At the time of the 1901 census George and Thomas lived with their father Robert, mother Catherine and elder sister Mary Jane aged 6.
By 1911 Mary Jane had left home and the twins, aged 11, were now living at 2 Pembroke St. Leeholme. Their 2 brothers John, 9, and Robert, 6, were living at home.

Both George and his twin brother Thomas enlisted into the 6th/7th Battalion, Royal Scots Fusiliers. George enlisted October 23, 1915. He was 19, just 10 days after his birthday. He was 5' 4" tall and weighed 118 lbs. His complexion was fresh and he had blue eyes and brown hair. His regimental number was 20343 and his twin Thomas had the next regimental number - 20344.

On Tuesday the 26th of October 1915 George joined the Royal Scots Fusiliers at Ayr, in Scotland. When he arrived he was posted to the 3rd Battalion. In the early part of 1916 the 3rd Reserve Battalion, was transferred to Greenock near Glasgow.

George’s sister Mary Jane visited George and his brother Thomas in Greenock. They had their photograph taken by Howle & Co., Photographers, Princess Pier, Greenock.

On Tuesday the 14th March 1916 George was transferred to the 6th Battalion.

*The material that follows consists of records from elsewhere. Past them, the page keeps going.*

Relaxed structures from a DFT study of CH3 adsorbed on Si-terminated IrSi(011) (axes b < a < c) precovered with 3.2 (Cp) per nm²

They can include metastable forms and reference structures, such as a clean host or a free molecule. Learned potentials proposed many of the starting structures, and made any amorphous part.

A slab (C26H28Ir48Si48), relaxed in rev-vdW-DF2 with the first 48 atoms held:
150
Lattice="13.176 0 0 -5.5698 11.9409 0 0 0 25" pbc="T T F"
Si 6.923 2.416 6
Si -0.296 2.818 6
Si 2.237 5.401 6
Si 8.194 5.803 6
Si -2.449 8.386 6
Si 3.507 8.788 6
Si 6.04 11.371 6
Si -1.179 11.774 6
Ir 0.398 0.6 6.788
Ir 4.62 2.107 6.788
Ir 8.888 3.585 6.788
Ir -0.066 5.092 6.788
Ir 4.201 6.571 6.788
Ir 8.423 8.078 6.788
Ir -0.485 9.556 6.788
Ir 3.737 11.063 6.788
Ir 6.696 0.194 7.05
Ir 10.963 1.672 7.05
Ir 2.009 3.179 7.05
Ir 6.277 4.657 7.05
Ir -2.677 6.164 7.05
Ir 1.59 7.643 7.05
Ir 5.812 9.15 7.05
Ir -3.096 10.628 7.05
Si 2.703 0.961 7.837
Si 8.66 1.364 7.837
Si 11.193 3.947 7.837
Si 3.973 4.349 7.837
Si 6.506 6.932 7.837
Si -0.713 7.334 7.837
Si 1.82 9.917 7.837
Si 7.777 10.319 7.837
Si 12.434 0.724 8.916
Si 5.215 1.126 8.916
Si 7.747 3.709 8.916
Si 0.528 4.111 8.916
Si 3.061 6.694 8.916
Si 9.018 7.096 8.916
Si -1.625 9.68 8.916
Si 4.331 10.082 8.916
Ir 10.131 0.415 9.704
Ir 1.222 1.894 9.704
Ir 5.444 3.401 9.704
Ir 9.712 4.879 9.704
Ir 0.758 6.386 9.704
Ir 5.025 7.864 9.704
Ir -3.929 9.371 9.704
Ir 0.339 10.849 9.704
Ir 7.51 1.52 9.877
Ir -1.378 2.959 9.894
Ir 2.817 4.484 9.886
Ir 7.119 5.947 9.883
Ir -1.861 7.475 9.884
Ir 2.449 8.961 9.934
Ir 6.621 10.449 9.88
Ir -2.258 11.919 9.932
Si 3.488 2.29 10.688
Si 9.502 2.643 10.714
Si -1.19 5.256 10.696
Si 4.826 5.61 10.691
Si 7.312 8.236 10.704
Si 0.118 8.615 10.701
Si 2.596 11.273 10.667
Si -4.548 11.587 10.7
Si 0.076 2.03 11.906
Si 6.05 2.449 11.923
Si 8.607 5.026 11.927
Si 1.347 5.39 11.925
Si 3.913 7.921 11.895
Si -3.326 8.42 11.917
Si -0.786 10.973 11.914
Si 5.136 11.37 11.907
Ir 1.546 7.704 12.423
Ir 6.821 0.197 12.459
Ir 10.907 1.767 12.502
Ir 2.116 3.182 12.515
Ir 6.261 4.782 12.466
Ir -2.539 6.202 12.479
Ir 5.927 9.137 12.471
Ir 4.128 1.233 12.64
Ir 3.228 10.077 12.619
Ir -3.107 10.708 12.599
Ir 8.311 2.799 12.718
Ir -0.58 4.212 12.686
Ir 3.628 5.714 12.69
Ir 7.934 7.205 12.711
Ir -1.033 8.736 12.739
Ir 7.409 11.723 12.655
Si 8.975 0.578 13.534
Si 1.787 0.999 13.526
Si 4.338 3.514 13.586
Si 10.301 3.954 13.596
Si -0.327 6.506 13.61
Si 5.61 6.922 13.598
Si 8.098 9.5 13.554
Si 0.95 9.901 13.553
C 3.294 10.264 14.777
C -3.17 10.754 14.81
H 4.072 9.526 15.006
H -2.17 10.418 15.115
C 2.048 0.24 15.276
H 6.119 1.488 15.325
C -4.325 9.861 15.3
C 1.894 9.908 15.283
C 3.587 11.666 15.288
C 4.84 3.371 15.463
H 5.684 4.086 15.495
C 10.298 4.19 15.534
C -0.024 6.43 15.482
C 5.404 6.905 15.531
H 9.806 6.42 15.581
H 3.144 6.582 15.615
H 4.621 11.82 15.642
H 0.673 5.608 15.715
H 5.751 5.868 15.701
H 1.82 8.877 15.659
H 2.874 0.775 15.761
C 5.319 2.013 15.841
H -1.797 4.221 15.753
H 0.41 7.375 15.841
H -4.002 8.93 15.794
C 9.535 5.414 15.896
H -0.964 6.257 16.027
C 4.013 7.082 16.041
C 0.807 0.098 16.074
C 7.975 10.763 16.1
H 9.886 2.055 16.173
C 9.561 3.091 16.199
C 1.557 10.98 16.245
C 8.067 0.007 16.26
H 7.287 7.934 16.287
C 6.209 7.831 16.369
H 0.298 0.947 16.535
C 3.769 3.667 16.452
H 3.202 4.593 16.49
C 8.445 5.044 16.63
H 7.054 10.427 16.574
C 8.458 3.607 16.815
H 0.638 10.986 16.831
H 8.02 0.906 16.872
C 4.614 1.589 16.929
H 7.69 5.714 17.038
C 4.028 7.982 17.061
C 3.649 2.609 17.3
C 5.39 8.446 17.265
H 4.738 0.638 17.448
H 7.696 3.051 17.362
H 3.166 8.323 17.634
H 5.691 9.161 18.031
H 2.945 2.53 18.129

A slab (C26H28Ir48Si48), relaxed in rev-vdW-DF2 with the first 48 atoms held:
150
Lattice="13.176 0 0 -5.5698 11.9409 0 0 0 25" pbc="T T F"
Si 6.923 2.416 6
Si -0.296 2.818 6
Si 2.237 5.401 6
Si 8.194 5.803 6
Si -2.449 8.386 6
Si 3.507 8.788 6
Si 6.04 11.371 6
Si -1.179 11.774 6
Ir 0.398 0.6 6.788
Ir 4.62 2.107 6.788
Ir 8.888 3.585 6.788
Ir -0.066 5.092 6.788
Ir 4.201 6.571 6.788
Ir 8.423 8.078 6.788
Ir -0.485 9.556 6.788
Ir 3.737 11.063 6.788
Ir 6.696 0.194 7.05
Ir 10.963 1.672 7.05
Ir 2.009 3.179 7.05
Ir 6.277 4.657 7.05
Ir -2.677 6.164 7.05
Ir 1.59 7.643 7.05
Ir 5.812 9.15 7.05
Ir -3.096 10.628 7.05
Si 2.703 0.961 7.837
Si 8.66 1.364 7.837
Si 11.193 3.947 7.837
Si 3.973 4.349 7.837
Si 6.506 6.932 7.837
Si -0.713 7.334 7.837
Si 1.82 9.917 7.837
Si 7.777 10.319 7.837
Si 12.434 0.724 8.916
Si 5.215 1.126 8.916
Si 7.747 3.709 8.916
Si 0.528 4.111 8.916
Si 3.061 6.694 8.916
Si 9.018 7.096 8.916
Si -1.625 9.68 8.916
Si 4.331 10.082 8.916
Ir 10.131 0.415 9.704
Ir 1.222 1.894 9.704
Ir 5.444 3.401 9.704
Ir 9.712 4.879 9.704
Ir 0.758 6.386 9.704
Ir 5.025 7.864 9.704
Ir -3.929 9.371 9.704
Ir 0.339 10.849 9.704
Ir 7.509 1.509 9.886
Ir -1.376 2.963 9.893
Ir 2.82 4.487 9.87
Ir 7.119 5.953 9.93
Ir -1.867 7.47 9.883
Ir 2.428 8.934 9.917
Ir 6.624 10.461 9.89
Ir -2.26 11.914 9.888
Si 3.505 2.27 10.675
Si 9.509 2.636 10.719
Si -1.192 5.256 10.711
Si 4.829 5.617 10.694
Si 7.284 8.266 10.7
Si 0.132 8.609 10.698
Si 2.603 11.253 10.668
Si -4.56 11.596 10.715
Si 0.086 2.042 11.933
Si 6.049 2.444 11.908
Si 8.605 5.006 11.92
Si 1.337 5.443 11.904
Si 3.922 8.005 11.885
Si -3.327 8.433 11.926
Si -0.788 11.004 11.905
Si 5.175 11.42 11.928
Ir 2.106 3.218 12.423
Ir 6.811 0.22 12.498
Ir 10.936 1.8 12.512
Ir -2.563 6.205 12.489
Ir 1.596 7.74 12.549
Ir 5.932 9.188 12.533
Ir -3.122 10.761 12.489
Ir 6.268 4.733 12.574
Ir 3.244 10.198 12.608
Ir 4.111 1.252 12.681
Ir 8.33 2.757 12.723
Ir -0.575 4.245 12.723
Ir 3.633 5.761 12.655
Ir 7.93 7.216 12.655
Ir -1.051 8.765 12.681
Ir 7.444 11.739 12.727
Si 4.29 3.534 13.523
Si 5.61 6.965 13.546
Si 0.926 9.968 13.539
Si 9.04 0.522 13.605
Si 1.817 0.981 13.591
Si 10.292 3.936 13.626
Si -0.356 6.548 13.559
Si 8.143 9.506 13.595
C 1.633 7.781 14.745
C 6.184 4.737 14.776
H 2.641 7.437 15.008
H 7.179 4.393 15.071
C 5.032 3.84 15.278
C 5.866 6.157 15.286
C 0.515 6.868 15.278
C 1.306 9.197 15.276
C 9.363 0.177 15.441
H 2.015 2.555 15.367
H 9.495 5.338 15.377
C 1.767 1.482 15.474
C 10.006 4.362 15.513
H -2.901 8.029 15.455
C 8.522 9.481 15.488
H 4.187 11.094 15.539
H -4.078 10.417 15.606
H 5.35 2.886 15.732
H 0.886 5.909 15.681
H 2.169 9.724 15.715
H -0.475 1.714 15.801
H 6.72 6.657 15.764
H 10.094 0.884 15.854
H -1.044 5.091 15.905
C -3.858 8.294 15.901
H 8.428 0.257 16.019
H 3.809 0.671 16.109
C 0.46 1.275 16.148
H 8.213 3.076 16.122
C 4.21 4.725 16.149
C 4.665 5.996 16.148
C -1.873 4.475 16.235
C -0.263 7.72 16.218
C 0.155 9.002 16.198
C 2.74 0.733 16.316
C 9.226 3.408 16.342
H 6.523 10.174 16.337
C 7.325 9.439 16.368
H 3.33 4.374 16.693
H 4.211 6.824 16.695
H -1.103 7.348 16.806
H -0.305 9.818 16.759
C 8.665 7.653 16.913
C 0.654 0.493 17.247
C 7.431 8.368 17.204
C 2.063 0.151 17.347
C 11.281 3.66 17.326
C 9.989 3.007 17.398
H 9.001 6.752 17.429
H 13.062 0.163 17.945
H -1.076 3.507 18.027
H 6.711 8.076 17.968
H -3.074 11.459 18.122
H 9.688 2.297 18.168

On Wednesday 15th March, George was at Folkstone and embarked for France. By Friday the 7th April George had joined his battalion in the field.
The battalion spent the first 3 months of 1916 in the Ploegsteert section of the front and saw little action
The battalion was commanded by Colonel Winston Churchill following his resignation as First Lord of the Admiralty on 15th November due to the failure of the Gallipoli campaign.

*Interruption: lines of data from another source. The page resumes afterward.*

Relaxed structures: R3m BaTiO3(11-20) on Pnma LaInO3(100)

2 cells of BaTiO3(11-20) on 1 of LaInO3(100), with [1-102] along [001]; the film is strained by +2.8% and +1.0% in the plane and −0.7% along its normal. The learned potential PET-MAD placed the film on the substrate, for up to three pairs of terminations. DFT then relaxed up to 6 Å on each side of the interface, with the rest of the substrate held and the rest of the film rigid, and the same atoms of each slab alone.

The interface (14 Ba, 14 In, 14 La, 84 O and 14 Ti atoms), relaxed in r2SCAN+rVV10:
140
Lattice="5.7234 0 0 0 8.2268 0 0 0 53.76" pbc="T T F"
O 3.78 0.142 7.155
O 3.778 3.973 7.153
O 0.653 2.057 7.747
La 3.011 6.172 7.814
In 5.638 0.11 8.096
In 5.637 4.004 8.095
La 2.931 2.059 8.219
O 5.314 6.168 8.188
O 1.694 4.598 9.161
O 1.693 7.744 9.162
O 4.659 0.428 9.948
O 4.656 3.676 9.945
La 0.122 6.171 10.641
O 2.215 2.056 10.681
In 2.838 0.021 10.98
In 2.838 4.093 10.981
O 3.464 6.17 11.151
La 5.637 2.055 11.356
O 1.121 4.61 12.181
O 1.121 7.731 12.181
O 3.982 0.496 12.793
O 3.982 3.617 12.793
O 0.654 2.057 13.702
La 2.772 6.17 13.654
In 0 0 13.972
In 0 4.113 13.972
O 5.069 6.17 14.242
La 2.951 2.057 14.29
O 1.741 4.61 15.151
O 1.741 7.731 15.151
O 4.603 0.496 15.763
O 4.603 3.617 15.763
La 0.089 6.17 16.624
O 2.208 2.057 16.672
In 2.862 0 16.942
In 2.862 4.113 16.942
O 3.516 6.17 17.213
La 5.634 2.057 17.26
O 1.121 4.61 18.121
O 1.121 7.731 18.121
O 3.982 0.496 18.733
O 3.982 3.617 18.733
O 0.654 2.057 19.642
La 2.772 6.17 19.594
In 0 0 19.913
In 0 4.113 19.913
La 2.951 2.057 20.231
O 5.069 6.17 20.183
O 1.741 4.61 21.092
O 1.741 7.731 21.092
O 4.609 0.488 21.686
O 4.606 3.626 21.684
O 2.212 2.056 22.623
La 0.09 6.167 22.605
In 2.868 4.13 22.861
In 2.871 8.212 22.859
La 5.621 2.059 23.174
O 3.517 6.17 23.207
O 1.177 4.596 24.085
O 1.189 7.729 24.091
O 4.016 0.523 24.578
O 4.024 3.576 24.566
O 0.543 2.054 25.671
La 2.823 6.194 25.651
In 5.69 4.14 25.784
In 5.704 8.197 25.782
O 5.128 6.164 25.893
La 2.912 2.068 26.052
O 1.673 4.324 27.101
O 1.702 7.965 27.101
O 4.309 0.221 27.38
O 4.264 3.824 27.374
Ti 2.877 0.074 28.637
O 2.711 1.94 28.604
Ti 2.877 4.285 28.622
O 3.036 6.111 28.618
Ba 0.029 6.219 28.628
Ba 0.024 2.095 28.703
O 1.486 4.136 29.981
O 1.443 8.14 29.999
O 4.354 4.074 30.082
O 4.319 8.222 30.085
Ti 5.675 0.116 31.437
O 0.057 1.955 31.435
Ba 2.857 2.115 31.426
Ti 5.666 4.25 31.438
O 0.018 6.081 31.442
Ba 2.856 6.226 31.445
O 1.516 4.09 32.84
O 4.381 4.08 32.83
O 1.513 8.197 32.844
O 4.379 8.198 32.833
Ti 2.801 0.119 34.23
O 2.905 1.966 34.234
Ba 0.003 2.11 34.231
Ti 2.801 4.233 34.23
O 2.905 6.079 34.234
Ba 0.003 6.223 34.231
O 1.532 4.099 35.63
O 4.394 4.097 35.65
O 1.532 8.212 35.63
O 4.394 8.21 35.65
Ti 5.662 0.119 37.038
O 0.043 1.966 37.042
Ba 2.865 2.11 37.039
Ti 5.662 4.233 37.038
O 0.043 6.079 37.042
Ba 2.865 6.223 37.039
O 4.394 4.099 38.437
O 4.394 8.212 38.437
O 1.532 4.097 38.458
O 1.532 8.21 38.458
Ti 2.801 0.119 39.845
O 2.905 1.966 39.849
Ba 0.003 2.11 39.846
Ti 2.801 4.233 39.845
O 2.905 6.079 39.849
Ba 0.003 6.223 39.846
O 1.532 4.099 41.244
O 1.532 8.212 41.244
O 4.394 4.097 41.265
O 4.394 8.21 41.265
Ba 2.891 2.115 42.617
Ba 2.891 6.228 42.617
Ti 5.663 0.138 42.679
O 0.052 1.97 42.679
Ti 5.663 4.251 42.679
O 0.052 6.084 42.679
O 1.554 4.103 43.938
O 1.554 8.216 43.938
O 4.508 4.075 44.152
O 4.508 8.188 44.152
Ti 2.685 0.107 45.348
Ti 2.685 4.22 45.348
O 3.029 1.982 45.415
O 3.029 6.096 45.415
Ba 0.059 2.104 45.586
Ba 0.059 6.217 45.586
O 1.49 4.09 46.604
O 1.49 8.204 46.604

The strained slab of R3m BaTiO3(11-20) alone (14 Ba, 42 O and 14 Ti atoms), relaxed in r2SCAN+rVV10:
70
Lattice="5.7234 0 0 0 8.2268 0 0 0 33.6" pbc="T T F"
O 1.469 4.089 7.253
O 1.47 8.202 7.253
Ba 0.066 2.088 8.259
Ba 0.066 6.202 8.258
O 3.009 1.978 8.441
O 3.008 6.091 8.441
Ti 2.679 0.092 8.497
Ti 2.679 4.205 8.497
O 4.511 4.07 9.666
O 4.511 8.183 9.666
O 1.556 4.1 9.914
O 1.556 8.213 9.914
Ti 5.649 0.13 11.156
O 0.043 1.965 11.152
Ba 2.879 2.103 11.22
Ti 5.649 4.244 11.156
O 0.044 6.079 11.152
Ba 2.879 6.216 11.219
O 4.349 4.089 12.527
O 4.349 8.203 12.527
O 1.497 4.085 12.632
O 1.497 8.199 12.631
Ti 2.787 0.119 13.988
O 2.892 1.966 13.992
Ba 5.713 2.11 13.988
Ti 2.787 4.233 13.988
O 2.892 6.079 13.992
Ba 5.713 6.223 13.988
O 1.518 4.099 15.387
O 4.38 4.096 15.407
O 1.518 8.212 15.387
O 4.38 8.21 15.407
Ti 5.649 0.119 16.795
O 0.03 1.966 16.799
Ba 2.851 2.11 16.796
Ti 5.649 4.233 16.795
O 0.03 6.079 16.799
Ba 2.851 6.223 16.796
O 1.519 4.096 18.215
O 4.38 4.099 18.194
O 1.519 8.21 18.215
O 4.38 8.212 18.194
Ti 2.787 0.119 19.603
O 2.892 1.966 19.607
Ba 5.713 2.11 19.603
Ti 2.787 4.233 19.603
O 2.892 6.079 19.607
Ba 5.713 6.223 19.603
O 1.518 4.099 21.002
O 4.38 4.096 21.022
O 1.518 8.212 21.002
O 4.38 8.21 21.022
Ti 5.65 0.138 22.436
O 0.039 1.97 22.436
Ba 2.878 2.115 22.374
Ti 5.65 4.251 22.436
O 0.039 6.084 22.436
Ba 2.878 6.228 22.374
O 1.54 4.103 23.696
O 1.54 8.216 23.696
O 4.495 4.075 23.909
O 4.495 8.188 23.909
Ti 2.672 0.106 25.106
Ti 2.672 4.22 25.106
O 3.015 1.982 25.172
O 3.015 6.096 25.172
Ba 0.046 2.103 25.343
Ba 0.046 6.217 25.343
O 1.476 4.09 26.361
O 1.476 8.204 26.361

The difficulty of keeping Scots battalions up to strength caused the amalgamation of the 6th and 7th battalions into the 6/7th battalion.
Battalion war diaries show that on the 7th May 1915 Colonel Churchill left the battalion.
On the 11th of May 1916 the 6th and 7th battalions were merged.
The section of the front occupied by the 6/7th battalion in May 1916 was the Hohenzorrern section, it had the worst reputation on the front at that time. Mines exploded daily, and nightly.
The 6/7th battalion were in the 45th Brigade, 15th Scottish Division.
In May 1916 George took part in several actions including an attack up ‘Gordon’ and ‘Hulluch’ alleys. They had little success.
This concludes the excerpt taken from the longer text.